EXERCISE BRIEF | According to the pipeline setup notes, which script can be used to change files ending in *_R1_{something}.fastq.gz to the desired format?

SUPPLIED TEXT |
NOTE: There is one key addition to the sample sheet: SAMPLE_INDEX. This was added to help with identifying files and each index is unique per sample name.
A full example is in the EXAMPLE_INPUT directory.
NOTE: If you want to analyze your blank samples after demultiplexing, make sure you have a unique sample index for them as well. If your blank has no sample index provided, snakemake will skip over it for the next steps.
NOTE: If you have files ending in *_R1_{something}.fastq.gz, you can use change_ext.sh located in the scripts/ to change it to the desired format. *_R1.fastq.gz. This script gets rid of the {something} so if you still wanted to keep it, put it manually in file name/use a different script.
./scripts/change_ext.sh --d=[absolute path to input data directory]
-
Navigate to config/01_config.yaml. You will need to change the variables to match what you need.
These are the variables you must change and their required values:
- raw_data: [absolute path to input data directory]
- manual: false
You will also likely need to change the other variables as it is dependent on the parameters you would like to use for the demultiplexing, trimming and aligning.
Refer to Config File Breakdown for more details.
-
Navigate to config/cluster/config.v8+.yaml.
You can change the variables as needed. Most often, you may want to change the slurm account, where the output logs are going to and how the slurm jobs are named.
If desired, you can also change the default resources. You are also able to change the resource requests per rule in the smk file. More details in [another section].
Refer to Cluster Config File Breakdown Cluster Config File Breakdown for more details.
-
Perform a Snakemake dry run to confirm that your data will be ran correctly.
cd AMLClock configfile=[absolute path to 01_config.yaml] snakefile=[absolute path to 01_preprocessing.smk] snakemake -n --profile config/cluster/ --configfile=$configfile -s $snakefilePay close attention to the output of this dry run and check that the files Snakemake is expected to generate are correct.

GIVEN DATA |
Relaxed structures from a DFT study of interstitial H in amorphous In2O3

They can include metastable forms and reference structures, such as a clean host or a free molecule. Learned potentials proposed many of the starting structures, and made any amorphous part.

A periodic cell (HIn72O108, charge +1), relaxed in HSE06:
181
Lattice="13.4333 0 0 0 13.4333 0 0 0 13.4333" pbc="T T T"
In 13.101 8.054 0.035
In 4.642 13.389 0.019
O 11.922 0.385 0.146
O 6.88 2.975 0.105
In 1.979 10.803 0.151
In 9.944 6.718 0.283
O 1.162 3.941 0.43
O 5.583 7.409 0.382
In 9.8 10.203 0.44
O 3.985 4.624 0.721
O 2.88 12.537 0.792
In 12.633 4.785 0.851
In 12.545 11.866 0.862
O 11.216 8.35 1.113
O 0.533 9.599 1.11
In 7.986 4.283 1.297
In 2.779 2.822 1.43
O 1.121 1.402 1.488
In 7.29 8.308 1.455
O 6.011 10.056 1.515
O 6.003 13.297 1.513
In 10.506 1.33 1.592
O 12.095 2.874 1.648
O 3.369 9.692 1.574
O 8.41 6.485 1.775
In 7.383 11.719 1.827
H 7.946 0.704 1.871
O 10.971 5.42 2.011
In 4.959 6.184 2.027
O 0.172 6.452 1.995
In 1.928 8.252 2.067
O 10.903 11.337 2.111
O 8.57 9.864 2.157
O 8.666 0.261 2.354
O 9.23 3.003 2.447
O 0.308 12.141 2.54
O 6.362 4.779 2.56
In 2.087 13.198 2.609
O 3.582 1.4 2.81
O 3.089 6.628 2.772
In 11.661 7.203 2.81
In 4.684 10.415 3.137
In 13.409 2.127 3.188
O 1.867 3.49 3.229
O 11.687 0.772 3.258
O 6.34 7.566 3.315
In 5.311 0.342 3.443
In 1.411 5.498 3.421
O 6.468 2.082 3.489
In 10.737 3.933 3.625
In 10.106 10.015 3.582
O 6.324 11.787 3.696
O 3.558 12.113 3.781
In 8.187 6.712 4.017
O 9.989 7.919 3.967
O 1.384 8.753 4.017
In 12.276 12.403 4.016
In 8.353 1.64 4.132
O 12.702 3.754 4.341
O 1.201 0.867 4.432
In 6.065 3.929 4.442
O 12.505 7.04 4.622
O 11.929 10.474 4.572
In 3.002 2.263 4.714
O 9.571 5.254 4.821
O 4.629 9.266 4.848
O 10.045 2.393 4.986
O 9.021 10.796 5.115
O 4.159 3.981 5.16
In 13.043 8.945 5.241
O 4.587 0.844 5.443
O 1.513 5.522 5.403
O 6.798 5.696 5.44
O 7.744 0.262 5.58
In 5.861 7.721 5.604
In 2.719 8.75 5.564
In 7.241 11.72 5.567
O 7.247 2.957 5.937
In 10.804 6.713 5.859
In 3.558 12.243 5.898
O 7.944 8.018 6.03
O 12.274 13.142 6.123
In 0.207 4.098 6.268
In 0.608 0.802 6.528
O 1.968 2.666 6.521
O 3.859 7.205 6.519
O 2.405 10.598 6.496
In 10.895 1.526 6.578
In 3.22 5.169 6.553
O 5.406 11.804 6.647
In 6.322 1.235 6.743
In 8.423 4.412 6.683
O 11.223 8.593 6.696
O 0.862 8.49 6.788
In 9.264 9.627 6.808
O 12.249 5.526 6.932
O 2.382 13.378 7.139
O 12.711 2.397 7.183
O 9.537 5.991 7.472
O 7.698 10.946 7.536
O 9.854 3.142 7.84
O 1.504 5.199 7.884
In 0.343 6.878 7.944
O 5.981 8.193 7.952
O 10.248 0.248 8.087
O 5.037 2.169 8.143
In 3.048 1.572 8.164
In 7.8 7.111 8.184
In 5.787 10.45 8.204
O 10.378 10.942 8.197
In 11.963 12.266 8.25
In 1.611 10.04 8.351
In 11.025 4.852 8.518
O 7.373 0.644 8.603
O 7.336 4.962 8.64
O 4.084 5.208 8.578
O 0.111 0.309 8.736
In 4.055 7.615 8.709
O 9.173 8.557 8.687
In 11.324 8.897 8.824
O 3.949 9.772 8.933
O 12.985 10.351 8.857
In 8.759 12.152 8.948
O 1.913 7.995 9.114
In 9.285 1.693 9.323
In 5.615 4.006 9.315
O 12.213 6.987 9.275
In 13.075 2.212 9.537
O 1.873 2.721 9.463
O 12.776 4.224 9.532
In 2.266 4.787 9.738
O 5.644 11.867 9.812
In 5.664 0.611 9.906
O 1.937 11.409 9.941
O 3.534 0.495 10.087
O 8.214 10.791 10.429
O 11.198 1.812 10.536
O 10.333 5.076 10.512
O 7.718 7.132 10.484
O 12.055 12.388 10.463
In 3.839 11.098 10.616
O 8.977 0.062 10.741
In 0.716 12.858 10.656
O 5.504 2.564 10.779
O 8.488 2.968 10.817
In 8.215 5.104 10.847
O 3.982 7.16 10.774
In 8.809 8.894 10.851
O 10.864 9.092 10.858
In 12.487 5.715 10.977
O 1.192 5.925 11.14
In 12.401 10.441 11.23
In 2.805 2.017 11.293
In 2.037 8.01 11.253
O 6.151 5.137 11.41
O 0.791 1.336 11.531
O 3.244 4.094 11.505
In 5.879 7.218 11.624
O 0.133 8.79 11.617
O 6.137 9.285 11.786
In 6.853 11.481 11.766
In 10.756 13.378 11.818
O 6.303 0.194 11.945
In 10.404 3.331 11.88
O 3.014 9.703 12.096
In 7.753 1.578 12.262
O 12.333 3.694 12.461
O 4.812 11.541 12.482
O 0.426 11.717 12.514
In 5.165 3.656 12.605
O 11.149 11.275 12.766
O 9.112 4.905 12.944
O 11.986 6.36 12.887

OUTPUT FOR THIS TASK | The script is change_ext.sh, located in the scripts/ directory.